Hi everyone, I’m performing a steered MD run of my ligand through a bilayer. I would like the ligand to move in the z direction only. However, I’m wondering if anyone might know why the ligand drifts (moves in the xy direction in addition to the desired z direction) instead. It is bizarre, since I set pull-coord1-dim to be N N Y, which tells the program that the ligand can only move in the z direction along the vector connecting the two groups.

The commands that I used are shown below,
pull = yes
pull_ncoords = 1 ; only one reaction coordinate
pull_ngroups = 2 ; two groups defining one reaction coordinate
pull_group2_name = BILAYER
pull_group1_name = LIGAND
pull-group2-pbcatom = 3347
pull-group1-pbcatom = 34099
pull-pbc-ref-prev-step-com = yes
pull_coord1_type = umbrella ; harmonic potential
pull_coord1_geometry = distance ; simple distance increase
pull-coord1-dim = N N Y
pull_coord1_groups = 1 2
pull_coord1_start = yes ; define initial COM distance > 0
pull-coord1-init = 0
pull_coord1_rate = -0.0001 ; 0.0001 nm per ps = 0.1 nm per ns
pull_coord1_k = 1000 ; kJ mol^-1 nm^-2

Hi,

This set-up will indeed pull the ligand along the Z-direction only, but that does not mean that your ligand can no longer move freely in the XY-plane. If you want to restrain the XY-position of your ligand, you can add a second pullcoord with dim Y Y N, and a zero pull-rate. However, I don’t know what the advantage would be of fixing the XY-position.

Kind regards,
Wouter

Hi Wouter,

Thanks! Correct me if I am wrong, but is it true that the bilayer shouldn’t be moving, since I would want a straight path along the Z-direction for the ligand to pass through the bilayer from the water phase?

Also, I am a little confused. If I set the bilayer to be the second pullgroup, with dim Y Y N, and a zero pull-rate, would that restrain the XY-position of the bilayer? Could I simply set dim for the bilayer to be N N N?

Thanks so much!

Hi,

I made a typo in my previous message, I meant to say that you could create a second pullcoord (and not a second pullgroup).

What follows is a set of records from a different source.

DFT results

formula, space group, system, method, result, experimental value
HfZrTi₂O₈, "Pmm2, No. 25", -, GGA-PBEsol, a 3.874 Å; cell parameter along the b axis 3.889 Å; unit-cell parameter c 10.10 Å; density 5.386 g cm⁻³; mean nearest-neighbour distance 1.978 Å, -
La₈Se, "P6̄2m, No. 189", -, GGA-PBEsol, a 9.459 Å; unit-cell parameter c 3.774 Å; density 6.758 g cm⁻³; mean nearest-neighbour distance 3.309 Å, -
Zr3Nb2C5, I4/mmm, at 10 GPa, GGA-PBE, a 3.227 Å; unit-cell parameter c 22.73 Å; density 7.288 g cm⁻³; mean nearest-neighbour distance 2.245 Å; d_min(C–first shell) 2.217 Å; largest C–ligand distance in the first coordination shell 2.353 Å, -
γ-TaNO, -, -, r²SCAN, "a 13.09 Å; cell parameter along the b axis 3.864 Å; unit-cell parameter c 6.731 Å; density 8.639 g cm⁻³; mean nearest-neighbour distance 1.947 Å; ∠(a, c) of the conventional cell 107.7 deg", "a = 12.931, b = 3.874, c = 6.698 Å (powder X-ray diffraction, on the paper's own axes)"
InGa₂AlSe₄, "P3m1, No. 156", -, PBE+D3(BJ), a 3.822 Å; unit-cell parameter c 32.47 Å; density 4.828 g cm⁻³; mean nearest-neighbour distance 2.516 Å, -
BaNi₂PAs, "P4mm, No. 99", uniaxial strain ∥ [110]: -1.6%, GGA-PBE, a 3.947 Å; unit-cell parameter c 6.230 Å; density 6.173 g cm⁻³; mean nearest-neighbour distance 2.511 Å; d_min(Ba–first shell) 3.296 Å; largest Ba–ligand distance in the first coordination shell 3.947 Å, -
TaNbCo6, P-6m2, -, GGA-PBEsol, a 5.098 Å; unit-cell parameter c 4.093 Å; density 11.31 g cm⁻³; mean nearest-neighbour distance 2.448 Å, -
ordered Ge₀.₇₅Si₀.₂₅, "P6₃mc, No. 186", -, r²SCAN, a 3.956 Å; unit-cell parameter c 13.01 Å; density 4.634 g cm⁻³; mean nearest-neighbour distance 2.421 Å, -
Ge₂SiN₄, "I4̄2d, No. 122", (001) in-plane biaxial strain of -1.2%, GGA-PBEsol, a 6.677 Å; unit-cell parameter c 6.729 Å; density 5.078 g cm⁻³; mean nearest-neighbour distance 1.775 Å; d_min(Ge–first shell) 1.851 Å; largest Ge–ligand distance in the first coordination shell 1.854 Å, -
Ta2Co3Ga, P63/mmc, -, GGA-PBE, a 4.892 Å; unit-cell parameter c 7.664 Å, -
Pb₅SnS₃Se₃, "Cm, No. 8", -, GGA-PBEsol, "a 21.93 Å; cell parameter along the b axis 4.220 Å; unit-cell parameter c 7.307 Å; density 7.750 g cm⁻³; mean nearest-neighbour distance 2.939 Å; ∠(a, c) of the conventional cell 109.5 deg", -
ordered WS₀.₅Se₁.₅, "P3m1, No. 156", -, PBE+D3(BJ), a 3.245 Å; unit-cell parameter c 12.61 Å; density 9.196 g cm⁻³; mean nearest-neighbour distance 2.493 Å, -
Y₂PdInSn₄, "P4/mmm, No. 123", -, GGA-PBEsol, a 4.601 Å; unit-cell parameter c 8.651 Å; density 7.923 g cm⁻³; mean nearest-neighbour distance 3.112 Å; d_min(Y–first shell) 3.066 Å; largest Y–ligand distance in the first coordination shell 3.254 Å, -
Ga₃PAs₂, "Cm, No. 8", uniaxial strain ∥ [010]: +2%, GGA-PBE, a 6.896 Å; cell parameter along the b axis 12.25 Å; unit-cell parameter c 6.897 Å; density 4.702 g cm⁻³; mean nearest-neighbour distance 2.431 Å; d_min(As–first shell) 2.456 Å, -
Li₄Ti₃V₂O₁₂, "P3̄, No. 147", -, PBE+U, a 5.116 Å; unit-cell parameter c 9.426 Å, -
WMoO6, P4/nmm, +3% biaxial strain in the (001) plane, GGA-PBEsol, a 5.461 Å; unit-cell parameter c 7.763 Å; density 5.390 g cm⁻³; mean nearest-neighbour distance 1.848 Å; d_min(O–first shell) 1.749 Å; largest O–ligand distance in the first coordination shell 1.943 Å, -
dhcp Al, "P6₃/mmc, No. 194", (0001) in-plane biaxial strain of +3%, GGA-PBE, a 2.939 Å; unit-cell parameter c 9.108 Å; density 2.630 g cm⁻³; mean nearest-neighbour distance 2.840 Å; d_min(Al–first shell) 2.840 Å; largest Al–ligand distance in the first coordination shell 2.939 Å, "unstrained Al (cubic, Fm-3m): density 2.7 g/cm³ (293 K)"
TlGaPAs, "Pmm2, No. 25", -, GGA-PBEsol, a 4.081 Å; cell parameter along the b axis 4.123 Å; unit-cell parameter c 5.884 Å; density 6.374 g cm⁻³; mean nearest-neighbour distance 2.466 Å; d_min(Tl–first shell) 2.587 Å, -
SnSiC2, P63mc, -1.5% uniaxial strain along [11-20], GGA-PBEsol, a 3.318 Å; unit-cell parameter c 10.94 Å; density 5.490 g cm⁻³; mean nearest-neighbour distance 1.944 Å; d_min(Sn–first shell) 2.089 Å; largest Sn–ligand distance in the first coordination shell 2.193 Å, -
zinc-blende ZnSe, F-43m, +2% biaxial strain in the (111) plane, GGA-PBE, a 5.791 Å; density 4.940 g cm⁻³; mean nearest-neighbour distance 2.486 Å; d_min(Zn–first shell) 2.486 Å; largest Zn–ligand distance in the first coordination shell 2.515 Å; (111) out-of-plane strain -1.183 %, "unstrained ZnSe (F-43m): density 5.27 g/cm³ (Irtran 4); unstrained ZnSe (cubic, F-43m): a = 5.667 Å"
Ni4SeTe3, P-6m2, -, GGA-PBE, a 3.952 Å; unit-cell parameter c 10.49 Å; density 8.151 g cm⁻³; mean nearest-neighbour distance 2.604 Å, -
GeSi₂O₆, "C2, No. 5", (001) in-plane biaxial strain of +1%, GGA-PBEsol, a 8.754 Å; cell parameter along the b axis 4.980 Å; unit-cell parameter c 5.493 Å; density 3.118 g cm⁻³; mean nearest-neighbour distance 1.639 Å; d_min(Ge–first shell) 1.740 Å, -
ordered Ge₀.₉Si₀.₁, "R3m, No. 160", -, GGA-PBE, a 4.049 Å; unit-cell parameter c 49.53 Å; density 4.830 g cm⁻³; mean nearest-neighbour distance 2.469 Å; d_min(Ge–first shell) 2.426 Å; largest Ge–ligand distance in the first coordination shell 2.497 Å, -
Ca₃Mn₂O₇, "Cmcm, No. 63", (001) in-plane biaxial strain of -2.4%, GGA-PBEsol, a 18.50 Å; cell parameter along the b axis 5.195 Å; unit-cell parameter c 5.309 Å; density 4.455 g cm⁻³; mean nearest-neighbour distance 1.950 Å; d_min(Mn–first shell) 1.843 Å, "Ca3Mn2O7 (Cmcm): a = 19.37, b = 5.27, c = 5.27 Å (diffraction, on the paper's own axes)"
Calculated properties

According to r2SCAN, CoSeS [P213] has a largest atom-resolved magnetic moment of 1.08 μB, a saturation magnetic polarisation Js of 0.25 T, an absolute DOS spin polarization at EF of 100 % and a FM stabilisation energy against the most favourable competing order of 86 meV per magnetic atom. According to r2SCAN, LiGaI3 [P21/m] has a mean atomic volume of 35.3 A^3/atom. Experiment gives it a volume of 34.32 Å³/atom (diffraction). At the r2SCAN level, AlFeMnO4 [Imma, #74] shows a ρ of 4.64 g/cm^3, an E_hull (compound itself excluded from the hull) of 15 meV per atom and a cohesive energy (E_coh) of 5.61 eV atom⁻¹. At the r2SCAN level, AcGdO3 [Pnma, #62] shows a ρ of 8.68 g/cm^3, an E_hull (compound itself excluded from the hull) of 8 meV per atom and a cohesive energy (E_coh) of 6.87 eV atom⁻¹. At the PBEsol+DMFT at 600 K with a fixed double counting level, PdNiH2 [P4/mmm, #123] (double counting: fixed, kelvin: 600) shows a DMFT magnetic-ion character of the band-edge states (lesser of the two edge values, 0 if there is no gap or a broad band defines it) of 0.0 %. At the PBE level, germanium oxide (GeO2) [P1, #1] shows a mean atomic volume of 24.9 A^3/atom. In experiments on GeO2 (P42/mnm), the volume is 9.22 Å³/atom (diffraction). According to r2SCAN, Pd3MnO8 [R-3m, #166] has a mean atomic volume of 12.5 A^3/atom. At the r2SCAN+rVV10 level, ZnSr2P2 [Pmmn, #59] shows a mean atomic volume of 24.9 A^3/atom. At the r2SCAN level, Mn3ReN4 [Cmcm] shows a ρ of 8.31 g/cm^3, an E_hull (compound itself excluded from the hull) of 28 meV per atom, a cohesive energy (E_coh) of 4.98 eV atom⁻¹ and a density of states at the Fermi energy of 0.22 per eV per atom. According to PBE, SmZn2Al2 [I4/mmm] has a ρ of 5.87 g/cm^3 and a density of states at the Fermi energy of 0.27 per eV per atom. At the r2SCAN+U level, Cr16Co4O39 [Pmm2, #25] shows an E_f of -1.84 eV atom⁻¹. According to HSEsol, CaRbAs [P4/nmm, #129] has a magnetization M of 0.00 Bohr magnetons per atom. According to r2SCAN+U, MgFeC2O6 [R-3, #148] has a largest atom-resolved magnetic moment of 3.51 μB, a saturation magnetic polarisation Js of 0.49 T and a FM stabilisation energy against the most favourable competing order of 0.0 meV per magnetic atom. According to r2SCAN, CoLuC [P4_2/mmc, #131] has a ρ of 9.54 g/cm^3 and a density of states at the Fermi energy of 0.39 per eV per atom. At the r2SCAN+rVV10 level, Cs2SnTeS2 [C2/m] shows an E_f of -1.05 eV atom⁻¹. At the r2SCAN+rVV10 level, spinel Cr2CuSe4 shows a mean atomic volume of 19.7 A^3/atom. When it is measured, the volume is 19.72 Å³/atom (293 K, diffraction). At the HSE06 level, MnIBr [P3m1] shows a lowering of the HSE06 energy gap when all spins are set parallel of 0.61 eV and a HSE06 energy gap of the FM spin configuration of 3.17 eV. At the r2SCAN+rVV10 level, Heusler Ni2MnSb [Fm-3m] shows a ρ of 9.02 g/cm^3, an E_hull (compound itself excluded from the hull) of 96 meV per atom, a cohesive energy (E_coh) of 4.23 eV atom⁻¹ and a density of states at the Fermi energy of 0.51 per eV per atom. According to PBE, FeV2B6 [R-3m, #166] has a calculated energy band gap of 0.00 eV. According to r2SCAN, Pt2SeBr2 [I-4m2, #119] has a calculated minimum direct band gap of 1.25 eV. According to r2SCAN+rVV10, Mn3Rh4Sb [R-3m] has a calculated energy band gap of 0.00 eV. At the r2SCAN+rVV10 level, Li2MnN2 [I-4] shows a largest atom-resolved magnetic moment of 2.80 μB, a saturation magnetic polarisation Js of 0.22 T and a FM stabilisation energy against the most favourable competing order of -177 meV per magnetic atom. According to HSE06, hafnium titanate (HfTiO4) [P2/c, #13] has a calculated minimum direct band gap of 5.03 eV, a ρ of 7.29 g/cm^3 and an E_hull (compound itself excluded from the hull) of 27 meV per atom. When HfTiO4 (Pbcn) is measured, the density is 7.21 g/cm³. According to r2SCAN+U, FeMnSbO6 [P312, #149] has a ρ of 5.80 g/cm^3. According to PBE, SnSc4S3 [P-6m2, #187] has a shear modulus of 51 GPa and a Young's modulus of 130 GPa. At the PBE level, lithium fluoroborate (LiBF4) [P3_121, #152] shows a shear modulus of 6.7 GPa and a Young's modulus of 16 GPa. At the r2SCAN+U level, CoS2O6 [R-3, #148] shows a calculated energy band gap of 3.62 eV. According to PBE, Rb4CsF5 [C2/m, #12] (compare: mixture) has a PBE band gap of 4.46 eV. According to r2SCAN, Ac2NiMnO6 [R-3] has an E_f of -2.84 eV atom⁻¹. According to PBE, SnRhHf [P-62c, #190] has a ρ of 11.65 g/cm^3, an E_hull (compound itself excluded from the hull) of -97 meV per atom, a cohesive energy (E_coh) of 5.81 eV atom⁻¹ and a density of states at the Fermi energy of 0.42 per eV per atom. According to r2SCAN+D4, Sb2Te2Se [R-3m, #166] has a ρ of 6.19 g/cm^3 and an E_hull (compound itself excluded from the hull) of 37 meV per atom. According to HSEsol, Al16Ba5S29 [P1, #1] has a calculated energy band gap of 3.19 eV.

DFT results

[r2SCAN+SOC] Nb3Au in Pm-3n, +3% biaxial strain in the (111) plane, other dimensions held: density of states within about 0.2 eV of the Fermi energy = 1.463 states/eV per atom, total energy per atom referenced to zero strain = 38.53 meV atom⁻¹, average in-plane stress (σxx + σyy)/2 (tensile > 0) = 10.81 GPa
[DFT (r2SCAN)] CsIn4Br5 in I4/m: lowest Γ-point phonon frequency excluding acoustic modes (imaginary reported as negative) = -28.46 1/cm, orientationally averaged electronic relative permittivity εr,∞ = 4.527, static refractive index n(0) averaged over directions = 2.128
[rVV10] TiTaP in Pmmn: density of states within about 0.2 eV of the Fermi energy = 0.547 states/eV per atom
[DFT (PBEsol)] tellurium dioxide in Fdd2, #43: c lattice constant = 4.564 Å, density ρ = 5.736 g/cm^3; vs expt.: TeO2 (paratellurite, P41212): density 6.018 g/cm³ (298 K, X-ray diffraction)
[DFT (PBEsol)] NaCl-type strontia, ε_biax = -1.6% in the (001) plane: lowest Γ-point phonon frequency excluding acoustic modes (imaginary reported as negative) = 174.2 1/cm, orientationally averaged electronic relative permittivity εr,∞ = 3.898, static refractive index n(0) averaged over directions = 1.974, refractive index difference ne − no = -0.005; vs expt.: unstrained SrO (Fm-3m): electronic permittivity 3.3 (square of refractive index), refractive index 1.87 (at 589.3 nm, 293 K)
[DFT (PBEsol)] Cu₂LaMg in R-3m, #166: enthalpy of formation = -0.1 eV per atom
[DFT (r2SCAN)] LaIrZn in P-6m2, +2.4% uniaxial strain along [1-100]: atomic volume = 22 Å3/atom
[DFT (r2SCAN)] Al₂GaN₃ in Imm2, #44, ε_biax = -2% in the (001) plane: total energy per atom referenced to zero strain = 8.408 meV atom⁻¹, average in-plane stress (σxx + σyy)/2 (tensile > 0) = -6.308 GPa
[DFT (PBEsol)] CaBi2O6 in P-31m, +1% biaxial strain in the (0001) plane, other dimensions held: total energy per atom referenced to zero strain = 2.573 meV atom⁻¹, average in-plane stress (σxx + σyy)/2 (tensile > 0) = 2.742 GPa
[DFT (r2SCAN)] La2IrNi2 in Immm: total EPC strength λ = 1.387, conduction-electron mean free path at room temperature = 2.027 nm
[DFT (PBEsol)] CuHfN2 in P3m1 (remark: without LO-TO splitting): highest phonon wavenumber at q = 0 (without LO–TO splitting) = 650 1/cm
[N12] PdCoP in P4/nmm, #129 (remark: without LO-TO splitting): highest phonon wavenumber at q = 0 (without LO–TO splitting) = 457 1/cm
[r2SCAN+rVV10] Tl2ZrBr6 in R-3: atomic volume = 32 Å3/atom
[DFT (PBEsol)] LiInS2 in P3m1: enthalpy of formation = -0.9 eV per atom
[DFT (LDA)] CuBiO₂ in P6₃/mmc, #194 (remark: without LO-TO splitting): highest phonon wavenumber at q = 0 (without LO–TO splitting) = 719 1/cm
[MACE-MPA-0 (machine-learned potential)] AuSrBaO₂I in C2/m, #12: G_Hill = 12.03 GPa, modulus of elasticity (Hill average) = 32.88 GPa, Γ-point frequency of the computational cell's topmost phonon branch = 520.4 1/cm, formation energy referenced to the R-3m phases of Ba₂AuO₂I and Sr₂AuO₂I = 6.207 meV atom⁻¹, ν_VRH = 0.366, polycrystalline P-wave velocity = 3.136 km/s
[hybrid DFT (HSE06)] zirconium orthosilicate in I-4m2, #119: calculated Eg^dir = 4.944 eV
[hybrid DFT (HSE06)] Ag5Pd in R32: atomic volume = 17 Å3/atom
[hybrid DFT (HSE06)] KScTe2 in P63/mmc: enthalpy of formation = -1.5 eV per atom
[DFT (PBEsol)] TiAuIn2 in P4/mmm, -3.6% uniaxial strain along [001]: density of states within about 0.2 eV of the Fermi energy = 0.524 states/eV per atom, average electron speed at the Fermi level = 4.309 10⁵ m/s, total energy per atom referenced to zero strain = 7.650 meV atom⁻¹, uniaxial normal stress (compression negative) = -3.372 GPa
[hybrid DFT (HSE06)] Zn₂AgCa in R3m, #160 (remark: without LO-TO splitting): highest phonon wavenumber at q = 0 (without LO–TO splitting) = 184 1/cm
[BEEF-vdW] BeAuAs in P6₃mc, #186: enthalpy of formation = 0.1 eV per atom
[SevenNet-l3i5 (machine-learned potential)] MgCu₂SiSeTe₃ in Cm, #8: K0 = 50 GPa
[PBE0] lithia in P4₂/mnm, #136, ε_biax = -1.2% in the (110) plane: calculated energy band gap = 5.9 eV; vs expt.: unstrained Li2O (Fm-3m): optical gap 6.6 eV (optical absorption)
[GFN1-xTB (tight binding)] B₂NP in Pmn2₁, #31: calculated energy band gap = 2.0 eV
[DFT (PBEsol)] Ga₅Sb₃Se₃ in Pmm2, #25: K0 = 34 GPa
[DFT (r2SCAN)] Cs₂GeCl₅I in I4mm, #107, ε_biax = +0.75% in the (110) plane: atomic volume = 34 Å3/atom
[PET-OMat-S (machine-learned potential)] ordered HfGe₀.₂₅Sn₀.₇₅ in P-43m, #215: enthalpy of formation = 0.7 eV per atom
[DFT (PBEsol)] InAl₂Y₃N₆ in C2/m, #12: enthalpy of formation = -1.1 eV per atom
[DFT (PBEsol)] CuAuHf in P4/nmm, #129, in the HfPdCu lattice: bulk resistivity × MFP, c direction = 50.29 10⁻¹⁶ Ω m²
[DD-r2SCANH] γ-TaNO, ε_biax = -2.4% in the (100) plane: calculated Eg^dir = 3.821 eV; vs expt.: unstrained TaNO (C2/m): smallest direct gap 2.59 eV (powder, optical)
[r2SCAN+D3(BJ)] CuC2NH2Br in P-1: longest H–neighbour distance in the first coordination sphere = 1.083 Å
Calculated properties

Calculations on the (010) surface of Ca3Pd2Sn3 [C2/m] (9.2 Å film) with DFT (r2SCAN) (remark: doubtful: the cells may differ in a second way, such as a distortion that only some of them made, so their differences needn't come from the stated change) yield a surface formation energy of 1.0 J m⁻².
Calculations on In7GaAl2P8Sb2 [Pm] with MACE-MPA-0+D3(BJ) (machine-learned potential) yield a G_Hill of 24.61 GPa, an E_VRH of 65.94 GPa, a highest Γ-point phonon frequency of the simulation cell of 421.5 cm^-1, an excess enthalpy over a mechanical mixture of R3m In4AlP4Sb and R3m Ga4AlP4Sb of 10.41 meV atom⁻¹, a polycrystalline Poisson's ratio ν (Hill average) of 0.340 and a H_V (empirical estimate) of 3.716 GPa.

The first pullcoord would be identical to the one you have, and takes care of pulling in the z-direction. The second pullcoord would fix the XY-position of the ligand COM to the XY-position of the bilayer COM.

So setting:
pull_ncoords = 2

and adding
pull_coord2_type = umbrella ; harmonic potential
pull_coord2_geometry = distance ; simple distance increase
pull-coord2-dim = Y Y N
pull_coord2_groups = 1 2
pull_coord2_start = yes ; define initial COM distance > 0
pull-coord2-init = 0
pull_coord2_rate = 0 ; restrain in place
pull_coord2_k = 1000 ; kJ mol^-1 nm^-2

The bilayer can still move, but with this set-up, the XY-position of the ligand COM will follow the XY-position of the bilayer COM. Setting dim to be N N N will either result in errors, or perform no pulling at all.

If you want a straight passing of the ligand through the membrane solely for visual purposes, doing this in post-analysis would be better. The more positional restraints you introduce, the more ‘unphysical’ your trajectory will become.

Kind regards,
Wouter

Thanks wouter. I will try this out. My eventual aim is to generate the pmf profiles of the ligand permeating the bilayer from water phase. So is it okay for the ligand to drift in the xy direction as well?

Hi,
For the PMF profile along the bilayer normal (z-direction), you would normally not restrain the xy-coordinates, as you could block certain conformations that could contribute to the ensemble average. I
assume that your ligand only drifts in the xy-plane in the water phase, and not (or noticably less) after it enters the bilayer?

You will probably use umbrella simulations, for which there is a nice tutorial available on the gromacs-tutorials website: GROMACS Tutorials

I don’t know your system, and have no experience with such large ligands. If you are not sure, it’s best to check literature for inspiration.